Repeat the stretch of entries below from the line with "Ag 0.058 1.961 0.039" through the line with "Ag 0.028 -2.428 6.154". Include both ends and add nothing.

(The data begins)

Relaxed structures: Ag2HgSnSTe3

In Ag2HgSnSTe3, one Hg atom in 4 was replaced by Ga or In. All runs used one cell of 32 atoms, in which the atoms and the lattice relaxed.

Ga substituting for Hg in Ag2HgSnSTe3 (Cm), 1 in 4, relaxed in r2SCAN:
32
Lattice="0 9.0144 0 -8.6974 -4.5072 6.3592 8.7987 -4.5072 6.2967" pbc="T T T"
Te 0.163 4.507 1.245
S 0.178 0 1.625
Sn 2.416 4.507 2.947
Sn -2 0 2.999
Ga 2.123 0 2.975
Hg -2.055 4.507 2.987
Te 2.215 -2.128 4.546
Te 2.215 2.128 4.546
Te -2.195 -2.231 4.668
Te -2.195 2.231 4.668
Ag 0.033 -2.465 6.304
Ag 4.381 -1.97 6.295
Ag 4.381 1.97 6.295
Ag 0.033 2.465 6.304
Ag -8.646 -2.528 6.389
Ag -4.396 -2.055 6.408
Ag -4.396 2.055 6.408
Ag -8.646 2.528 6.389
Te 4.593 -4.507 7.502
Te 0.195 0 7.608
Te -4.379 -4.507 7.756
S 0.013 -4.507 7.787
S -4.288 0 7.845
S 4.443 0 7.851
Hg 2.299 -4.507 9.198
Sn -1.942 -4.507 9.316
Hg -2.047 0 9.337
Sn 2.446 0 9.267
Te 2.287 -6.782 10.91
Te 2.287 -2.232 10.91
Te -2.072 -6.724 11.01
Te -2.072 -2.291 11.01

Ga substituting for Hg in Ag2HgSnSTe3 (Cm), 1 in 4, relaxed in PBEsol:
32
Lattice="0 8.9075 0 -8.7016 -4.4538 6.2134 8.8116 -4.4538 6.164" pbc="T T T"
Ag 0.058 1.961 0.039
Ag 0.058 6.947 0.039
Te 0.125 4.454 1.213
S 0.193 0 1.557
Sn 2.412 4.454 2.849
Sn -2.012 0 2.92
Ga 2.135 0 2.89
Hg -2.136 4.454 2.901
Te 2.214 -2.124 4.494
Te 2.214 2.124 4.494
Te -2.2 -2.227 4.606
Te -2.2 2.227 4.606
Ag 4.398 -1.968 6.129
Ag 4.398 1.968 6.129
Ag 0.028 -2.428 6.154
Ag 0.028 2.428 6.154
Ag -4.385 -2.042 6.264
Ag -4.385 2.042 6.264
Te 4.558 -4.454 7.325
Te 0.195 0 7.422
Te -4.358 -4.454 7.578
S 0.076 -4.454 7.571
S -4.261 0 7.644
S 4.462 0 7.62
Hg 2.279 -4.454 8.989
Sn -1.899 -4.454 9.105
Hg -2.06 0 9.121
Sn 2.463 0 9.07
Te 2.301 -6.68 10.721
Te 2.301 -2.227 10.721
Te -2.046 -6.666 10.814
Te -2.046 -2.241 10.814

Ga substituting for Hg in Ag2HgSnSTe3 (Cm), 1 in 4, relaxed in HSE06:
32
Lattice="0 8.9778 0 -8.6922 -4.4889 6.4093 8.806 -4.4889 6.3634" pbc="T T T"
Te 0.141 4.489 1.288
S 0.155 0 1.667
Sn -2.001 0 3.036
Ga 2.117 0 3
Hg -2.111 4.489 2.997
Sn 2.393 4.489 2.968
Te 2.234 -2.128 4.575
Te 2.234 2.128 4.575
Te -2.159 -2.226 4.693
Te -2.159 2.226 4.693
Ag 4.405 -1.975 6.346
Ag 4.405 1.975 6.346
Ag -8.628 -2.503 6.421
Ag 0.063 -2.445 6.364
Ag -4.361 -2.05 6.437
Ag -4.361 2.05 6.437
Ag 0.063 2.445 6.364
Ag -8.628 2.503 6.421
Te 4.603 -4.489 7.631
Te 0.2 0 7.716
Te -4.364 -4.489 7.847
S 0.003 -4.489 7.89
S -4.305 0 7.929
S 4.424 0 7.94
Hg 2.279 -4.489 9.295
Sn -1.948 -4.489 9.407
Hg -2.081 0 9.407
Sn 2.441 0 9.364
Te 2.315 -6.761 11.003
Te 2.315 -2.217 11.003
Te -2.052 -6.702 11.088
Te -2.052 -2.275 11.088

In substituting for Hg in Ag2HgSnSTe3 (Cm), 1 in 4, relaxed in r2SCAN:
32
Lattice="0 9.0092 0 -8.8339 -4.5046 6.3371 8.954 -4.5046 6.2982" pbc="T T T"
Te 0.142 4.505 1.262
S 0.06 0 1.529
In 2.203 0 2.918
Sn 2.442 4.505 2.883
Sn -2.057 0 2.96
Hg -2.121 4.505 3.01
Te 2.263 -2.275 4.627
Te 2.263 2.275 4.627
Te -2.202 -2.222 4.672
Te -2.202 2.222 4.672
Ag 0.01 -2.474 6.318
Ag -4.44 -2.006 6.337
Ag 4.478 -1.983 6.312
Ag -4.44 2.006 6.337
Ag 4.478 1.983 6.312
Ag 0.01 2.474 6.318
Te 4.638 -4.505 7.535
Te -4.283 -4.505 7.639
Te 0.241 0 7.6
S 0.07 -4.505 7.811
S -4.353 0 7.856
S 4.519 0 7.855
Hg 2.353 -4.505 9.213
Sn -1.923 -4.505 9.276
Hg -2.017 0 9.334
Sn 2.509 0 9.271
Te 2.338 -6.782 10.931
Te 2.338 -2.227 10.931
Te -2.12 -6.713 10.987
Te -2.12 -2.296 10.987
Ag 0.124 -6.997 12.607
Ag 0.124 -2.013 12.607

In substituting for Hg in Ag2HgSnSTe3 (Cm), 1 in 4, relaxed in PBEsol:
32
Lattice="0 8.9361 0 -8.7834 -4.4681 6.2005 8.9085 -4.4681 6.1705" pbc="T T T"
Te 0.123 4.468 1.217
S 0.061 0 1.457
Sn 2.442 4.468 2.821
Sn -2.047 0 2.907
In 2.19 0 2.861
Hg -2.158 4.468 2.903
Te -2.184 -2.231 4.6
Te 2.248 -2.249 4.578
Te -2.184 2.231 4.6
Te 2.248 2.249 4.578
Ag 0.014 -2.446 6.191
Ag -4.402 -2.008 6.202
Ag 4.463 -1.984 6.169
Ag -4.402 2.008 6.202
Ag 4.463 1.984 6.169
Ag 0.014 2.446 6.191
Te 4.599 -4.468 7.366
Te 0.224 0 7.423
Te -4.249 -4.468 7.457
S 0.106 -4.468 7.611
S -4.291 0 7.635
S 4.522 0 7.636
Hg 2.323 -4.468 9.031
Sn -1.893 -4.468 9.093
Hg -2.057 0 9.099
Sn 2.505 0 9.077
Te 2.33 -6.71 10.745
Te 2.33 -2.226 10.745
Te -2.094 -6.686 10.788
Te -2.094 -2.25 10.788
Ag 0.129 -6.93 12.358
Ag 0.129 -2.006 12.358

In substituting for Hg in Ag2HgSnSTe3 (Cm), 1 in 4, relaxed in HSE06:
32
Lattice="0 8.9939 0 -8.8085 -4.497 6.3858 8.9362 -4.497 6.3576" pbc="T T T"
Te 0.126 4.497 1.302
S 0.034 0 1.578
Sn 2.425 4.497 2.908
Sn -2.058 0 3.004
In 2.183 0 2.961
Hg -2.168 4.497 3.005
Te 2.279 -2.272 4.649
Te 2.279 2.272 4.649
Te -2.168 -2.22 4.683
Te -2.168 2.22 4.683
Ag 0.039 -2.463 6.371
Ag -4.398 -2.016 6.371
Ag 4.499 -1.997 6.362
Ag -4.398 2.016 6.371
Ag 4.499 1.997 6.362
Ag 0.039 2.463 6.371
Te -4.274 -4.497 7.733
Te 4.638 -4.497 7.656
Te 0.233 0 7.697
S 0.046 -4.497 7.906
S -4.354 0 7.92
S 4.491 0 7.931
Hg 2.318 -4.497 9.318
Sn 2.491 0 9.347
Sn -1.933 -4.497 9.372
Hg -2.065 0 9.383
Te 2.353 -6.782 11.01
Te 2.353 -2.212 11.01
Te -2.091 -6.709 11.054
Te -2.091 -2.285 11.054
Ag 0.149 -6.973 12.712
Ag 0.149 -2.021 12.712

(The data ends)

§ **Answer for the task**
Ag 0.058 1.961 0.039
Ag 0.058 6.947 0.039
Te 0.125 4.454 1.213
S 0.193 0 1.557
Sn 2.412 4.454 2.849
Sn -2.012 0 2.92
Ga 2.135 0 2.89
Hg -2.136 4.454 2.901
Te 2.214 -2.124 4.494
Te 2.214 2.124 4.494
Te -2.2 -2.227 4.606
Te -2.2 2.227 4.606
Ag 4.398 -1.968 6.129
Ag 4.398 1.968 6.129
Ag 0.028 -2.428 6.154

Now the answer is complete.